WORK TASK: According to the news report on Kosovo peacekeeping, which country abstained in the Security Council vote?

The advance party will secure the heavily mined stretch of road from the Macedonian border to the town of Kacanik, along which most of the foreign troops moving into Kosovo will pass over the next days and weeks.

The final diplomatic hurdle for peace in Kosovo was cleared at the United Nations last night, after the Security Council voted overwhelmingly in favour of a resolution enshrining the peace agreement in Kosovo. China abstained.

This cleared the way for Nato peace-keeping troops to enter the province and for the UN itself to assume responsibilities for a massive programme of reconstruction.

Hours earlier, Javier Solana, Nato's Secretary-General, confirmed the start of the withdrawal of Serb forces from Kosovo in a letter that was faxed to his UN counterpart in New York, Kofi Annan.

In London the Prime Minister, Tony Blair, said "good has triumphed over evil. Justice has overcome barbarism. And the values of civilisation have prevailed".

RECORD EXTRACTS:
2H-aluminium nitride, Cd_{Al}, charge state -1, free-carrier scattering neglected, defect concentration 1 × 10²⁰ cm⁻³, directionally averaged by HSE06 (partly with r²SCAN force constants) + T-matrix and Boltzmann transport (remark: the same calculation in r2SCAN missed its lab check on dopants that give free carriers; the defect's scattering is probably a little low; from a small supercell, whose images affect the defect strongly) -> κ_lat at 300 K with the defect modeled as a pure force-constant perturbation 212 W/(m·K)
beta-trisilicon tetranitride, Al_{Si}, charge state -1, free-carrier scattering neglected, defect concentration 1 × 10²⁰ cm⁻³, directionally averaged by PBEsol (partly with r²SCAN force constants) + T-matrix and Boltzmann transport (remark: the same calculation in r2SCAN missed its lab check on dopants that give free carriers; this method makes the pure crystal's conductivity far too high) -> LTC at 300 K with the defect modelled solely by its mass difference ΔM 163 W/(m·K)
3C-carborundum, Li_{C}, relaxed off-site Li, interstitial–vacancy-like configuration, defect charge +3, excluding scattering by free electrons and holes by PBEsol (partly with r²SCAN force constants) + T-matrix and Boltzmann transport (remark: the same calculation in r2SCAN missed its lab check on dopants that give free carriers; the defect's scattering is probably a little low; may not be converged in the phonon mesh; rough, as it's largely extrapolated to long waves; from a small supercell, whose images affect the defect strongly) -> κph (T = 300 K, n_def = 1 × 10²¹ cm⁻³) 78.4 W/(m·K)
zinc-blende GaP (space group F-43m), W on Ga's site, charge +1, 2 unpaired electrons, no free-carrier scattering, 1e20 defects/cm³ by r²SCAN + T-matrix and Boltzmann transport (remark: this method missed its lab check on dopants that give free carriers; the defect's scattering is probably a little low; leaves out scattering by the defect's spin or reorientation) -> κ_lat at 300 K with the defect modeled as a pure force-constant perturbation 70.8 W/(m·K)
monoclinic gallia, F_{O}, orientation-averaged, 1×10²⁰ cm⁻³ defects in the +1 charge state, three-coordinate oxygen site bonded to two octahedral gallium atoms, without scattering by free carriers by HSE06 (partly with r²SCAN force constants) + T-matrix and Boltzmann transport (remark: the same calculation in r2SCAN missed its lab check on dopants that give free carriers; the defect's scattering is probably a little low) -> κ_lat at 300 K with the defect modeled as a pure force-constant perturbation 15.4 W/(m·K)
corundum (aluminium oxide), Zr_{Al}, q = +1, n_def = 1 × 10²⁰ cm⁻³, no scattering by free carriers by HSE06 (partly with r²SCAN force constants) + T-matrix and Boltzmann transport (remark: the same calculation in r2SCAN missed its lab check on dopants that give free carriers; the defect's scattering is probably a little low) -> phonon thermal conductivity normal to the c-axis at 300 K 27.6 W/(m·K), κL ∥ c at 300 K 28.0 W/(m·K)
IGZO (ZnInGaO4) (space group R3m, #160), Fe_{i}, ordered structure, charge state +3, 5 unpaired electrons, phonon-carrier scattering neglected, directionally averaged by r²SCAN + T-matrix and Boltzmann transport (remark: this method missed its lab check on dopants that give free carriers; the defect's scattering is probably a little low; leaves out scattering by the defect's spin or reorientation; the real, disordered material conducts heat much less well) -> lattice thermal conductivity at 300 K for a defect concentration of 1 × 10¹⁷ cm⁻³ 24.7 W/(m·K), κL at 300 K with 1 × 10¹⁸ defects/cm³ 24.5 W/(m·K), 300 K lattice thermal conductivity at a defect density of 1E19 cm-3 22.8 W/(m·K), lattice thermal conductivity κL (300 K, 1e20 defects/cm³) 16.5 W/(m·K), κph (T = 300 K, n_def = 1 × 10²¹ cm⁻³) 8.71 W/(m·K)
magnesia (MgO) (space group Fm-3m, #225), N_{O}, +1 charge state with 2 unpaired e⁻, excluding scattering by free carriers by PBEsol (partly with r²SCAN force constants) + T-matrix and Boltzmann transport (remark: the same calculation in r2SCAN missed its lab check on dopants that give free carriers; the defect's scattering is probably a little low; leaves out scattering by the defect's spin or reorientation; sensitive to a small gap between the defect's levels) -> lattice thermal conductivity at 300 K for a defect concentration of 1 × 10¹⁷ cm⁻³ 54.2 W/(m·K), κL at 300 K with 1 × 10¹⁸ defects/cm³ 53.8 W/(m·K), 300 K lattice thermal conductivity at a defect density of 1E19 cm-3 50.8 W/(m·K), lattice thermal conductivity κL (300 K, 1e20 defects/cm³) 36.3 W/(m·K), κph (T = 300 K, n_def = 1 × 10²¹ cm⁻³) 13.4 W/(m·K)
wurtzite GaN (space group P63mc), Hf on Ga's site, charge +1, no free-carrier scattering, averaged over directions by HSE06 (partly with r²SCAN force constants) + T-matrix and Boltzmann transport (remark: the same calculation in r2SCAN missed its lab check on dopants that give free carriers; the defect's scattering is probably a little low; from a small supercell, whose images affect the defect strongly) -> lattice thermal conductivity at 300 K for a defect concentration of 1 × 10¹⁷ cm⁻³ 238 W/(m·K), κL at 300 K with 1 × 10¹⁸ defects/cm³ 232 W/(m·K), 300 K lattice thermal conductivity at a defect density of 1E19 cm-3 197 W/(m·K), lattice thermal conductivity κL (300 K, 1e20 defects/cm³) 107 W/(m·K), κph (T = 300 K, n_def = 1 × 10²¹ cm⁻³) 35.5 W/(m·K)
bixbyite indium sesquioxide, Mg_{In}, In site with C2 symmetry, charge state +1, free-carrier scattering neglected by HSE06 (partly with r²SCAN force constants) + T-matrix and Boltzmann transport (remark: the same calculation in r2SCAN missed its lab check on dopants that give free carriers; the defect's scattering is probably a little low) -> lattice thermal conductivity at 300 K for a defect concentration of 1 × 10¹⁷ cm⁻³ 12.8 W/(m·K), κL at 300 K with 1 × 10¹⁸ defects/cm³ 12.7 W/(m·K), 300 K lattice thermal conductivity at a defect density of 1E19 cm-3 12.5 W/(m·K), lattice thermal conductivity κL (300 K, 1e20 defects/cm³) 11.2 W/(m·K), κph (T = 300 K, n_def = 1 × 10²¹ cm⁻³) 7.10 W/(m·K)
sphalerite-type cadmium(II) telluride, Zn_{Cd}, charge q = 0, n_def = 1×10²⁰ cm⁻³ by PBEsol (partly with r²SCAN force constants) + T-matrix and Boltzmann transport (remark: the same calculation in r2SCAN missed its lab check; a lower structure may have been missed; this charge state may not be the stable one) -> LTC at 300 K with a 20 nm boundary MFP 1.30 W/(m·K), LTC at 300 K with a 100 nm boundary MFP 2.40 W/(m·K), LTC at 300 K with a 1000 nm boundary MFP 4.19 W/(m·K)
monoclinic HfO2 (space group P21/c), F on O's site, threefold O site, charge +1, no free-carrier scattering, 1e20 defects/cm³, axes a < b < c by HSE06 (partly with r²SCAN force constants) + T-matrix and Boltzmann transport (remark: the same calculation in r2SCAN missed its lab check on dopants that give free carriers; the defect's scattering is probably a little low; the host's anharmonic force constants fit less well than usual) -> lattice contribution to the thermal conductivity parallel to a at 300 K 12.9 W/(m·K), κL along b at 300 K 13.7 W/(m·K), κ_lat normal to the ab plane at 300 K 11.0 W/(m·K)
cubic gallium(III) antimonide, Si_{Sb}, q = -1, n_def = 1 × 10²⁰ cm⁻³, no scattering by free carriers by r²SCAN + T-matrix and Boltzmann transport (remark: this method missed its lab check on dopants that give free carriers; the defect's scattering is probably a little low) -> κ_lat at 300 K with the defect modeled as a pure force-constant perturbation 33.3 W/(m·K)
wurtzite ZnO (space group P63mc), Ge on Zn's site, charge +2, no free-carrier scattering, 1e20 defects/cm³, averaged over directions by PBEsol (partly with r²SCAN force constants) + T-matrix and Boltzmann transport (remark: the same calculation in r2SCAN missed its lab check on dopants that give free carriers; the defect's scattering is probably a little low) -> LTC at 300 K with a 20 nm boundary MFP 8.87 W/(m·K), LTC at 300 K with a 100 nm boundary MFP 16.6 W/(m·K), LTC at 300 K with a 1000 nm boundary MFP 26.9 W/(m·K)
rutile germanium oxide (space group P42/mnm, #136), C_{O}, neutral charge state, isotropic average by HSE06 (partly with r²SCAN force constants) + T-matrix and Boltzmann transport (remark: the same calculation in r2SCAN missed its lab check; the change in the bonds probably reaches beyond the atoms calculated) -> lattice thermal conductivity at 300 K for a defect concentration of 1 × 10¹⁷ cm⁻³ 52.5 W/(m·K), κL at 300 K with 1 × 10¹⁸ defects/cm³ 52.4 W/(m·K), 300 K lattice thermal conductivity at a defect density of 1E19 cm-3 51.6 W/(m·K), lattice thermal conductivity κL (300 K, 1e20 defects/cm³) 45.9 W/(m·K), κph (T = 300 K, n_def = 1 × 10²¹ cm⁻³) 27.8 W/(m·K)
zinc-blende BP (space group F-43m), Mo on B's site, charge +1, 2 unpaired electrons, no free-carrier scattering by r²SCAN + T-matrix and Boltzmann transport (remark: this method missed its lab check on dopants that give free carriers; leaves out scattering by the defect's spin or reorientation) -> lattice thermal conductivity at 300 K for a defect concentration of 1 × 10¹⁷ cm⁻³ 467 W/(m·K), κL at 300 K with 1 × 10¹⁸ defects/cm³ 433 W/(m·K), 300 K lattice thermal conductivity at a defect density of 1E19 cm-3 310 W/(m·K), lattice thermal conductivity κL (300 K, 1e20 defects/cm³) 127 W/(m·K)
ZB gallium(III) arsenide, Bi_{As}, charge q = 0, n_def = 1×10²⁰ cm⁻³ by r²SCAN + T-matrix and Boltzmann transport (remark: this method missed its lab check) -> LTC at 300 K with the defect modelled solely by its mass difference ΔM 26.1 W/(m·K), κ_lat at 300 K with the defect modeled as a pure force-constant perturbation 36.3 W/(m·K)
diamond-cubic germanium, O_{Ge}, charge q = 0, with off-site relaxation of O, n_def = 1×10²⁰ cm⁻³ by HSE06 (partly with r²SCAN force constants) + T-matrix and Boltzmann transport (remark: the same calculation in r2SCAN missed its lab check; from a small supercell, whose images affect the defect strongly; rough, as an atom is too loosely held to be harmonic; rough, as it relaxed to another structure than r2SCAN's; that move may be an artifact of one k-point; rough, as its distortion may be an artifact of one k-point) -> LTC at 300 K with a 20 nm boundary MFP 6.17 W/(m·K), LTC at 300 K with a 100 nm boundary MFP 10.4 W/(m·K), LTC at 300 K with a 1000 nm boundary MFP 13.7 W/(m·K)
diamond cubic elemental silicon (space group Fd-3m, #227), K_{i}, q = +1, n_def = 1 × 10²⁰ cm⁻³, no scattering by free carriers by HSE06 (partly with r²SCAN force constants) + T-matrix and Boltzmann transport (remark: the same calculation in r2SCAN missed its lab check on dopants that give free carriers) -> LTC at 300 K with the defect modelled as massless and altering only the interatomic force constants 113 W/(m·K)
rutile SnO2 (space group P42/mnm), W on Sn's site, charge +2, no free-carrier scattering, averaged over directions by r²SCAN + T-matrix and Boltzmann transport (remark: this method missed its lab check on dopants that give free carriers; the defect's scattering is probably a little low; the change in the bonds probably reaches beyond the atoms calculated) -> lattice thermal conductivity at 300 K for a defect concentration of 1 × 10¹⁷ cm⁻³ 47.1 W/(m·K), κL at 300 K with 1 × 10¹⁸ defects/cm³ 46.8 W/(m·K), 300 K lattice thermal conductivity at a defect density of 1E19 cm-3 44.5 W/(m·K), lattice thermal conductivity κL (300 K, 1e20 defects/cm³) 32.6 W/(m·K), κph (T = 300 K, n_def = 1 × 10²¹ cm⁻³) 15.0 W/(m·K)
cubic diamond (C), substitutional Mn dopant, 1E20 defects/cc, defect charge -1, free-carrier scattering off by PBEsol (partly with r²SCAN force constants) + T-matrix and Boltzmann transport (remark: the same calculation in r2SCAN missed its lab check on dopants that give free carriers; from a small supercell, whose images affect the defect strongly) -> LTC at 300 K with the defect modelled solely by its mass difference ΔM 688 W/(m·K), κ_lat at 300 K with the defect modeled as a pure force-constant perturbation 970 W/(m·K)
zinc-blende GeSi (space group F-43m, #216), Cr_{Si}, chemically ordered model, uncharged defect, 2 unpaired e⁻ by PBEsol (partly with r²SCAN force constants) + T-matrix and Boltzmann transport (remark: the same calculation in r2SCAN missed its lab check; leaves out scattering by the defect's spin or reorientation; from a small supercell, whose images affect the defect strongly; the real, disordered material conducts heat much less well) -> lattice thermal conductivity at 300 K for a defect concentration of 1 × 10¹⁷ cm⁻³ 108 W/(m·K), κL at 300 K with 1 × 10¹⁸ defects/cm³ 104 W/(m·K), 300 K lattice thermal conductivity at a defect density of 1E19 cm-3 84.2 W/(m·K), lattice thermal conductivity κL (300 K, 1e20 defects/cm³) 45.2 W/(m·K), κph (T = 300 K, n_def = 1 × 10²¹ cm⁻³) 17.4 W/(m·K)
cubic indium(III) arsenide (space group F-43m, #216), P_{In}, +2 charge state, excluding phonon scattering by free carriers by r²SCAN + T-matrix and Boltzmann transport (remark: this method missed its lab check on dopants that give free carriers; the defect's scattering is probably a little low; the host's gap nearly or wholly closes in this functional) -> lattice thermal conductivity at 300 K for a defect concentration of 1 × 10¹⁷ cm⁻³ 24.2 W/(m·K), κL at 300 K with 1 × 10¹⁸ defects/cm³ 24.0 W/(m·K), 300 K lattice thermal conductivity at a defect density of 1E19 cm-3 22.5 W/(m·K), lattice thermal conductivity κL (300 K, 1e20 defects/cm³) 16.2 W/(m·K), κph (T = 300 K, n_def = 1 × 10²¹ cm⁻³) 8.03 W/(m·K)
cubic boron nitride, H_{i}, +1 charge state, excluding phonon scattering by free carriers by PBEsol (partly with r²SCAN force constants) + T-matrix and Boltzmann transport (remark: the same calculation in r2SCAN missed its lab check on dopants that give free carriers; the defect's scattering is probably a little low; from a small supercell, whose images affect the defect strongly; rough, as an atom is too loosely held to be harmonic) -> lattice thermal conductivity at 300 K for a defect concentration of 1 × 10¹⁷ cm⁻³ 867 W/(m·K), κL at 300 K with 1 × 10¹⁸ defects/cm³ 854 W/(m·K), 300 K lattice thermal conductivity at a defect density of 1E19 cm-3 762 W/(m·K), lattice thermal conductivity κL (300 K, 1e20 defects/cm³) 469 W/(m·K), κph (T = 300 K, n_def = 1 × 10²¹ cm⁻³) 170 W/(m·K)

PROBLEM SOLUTION: China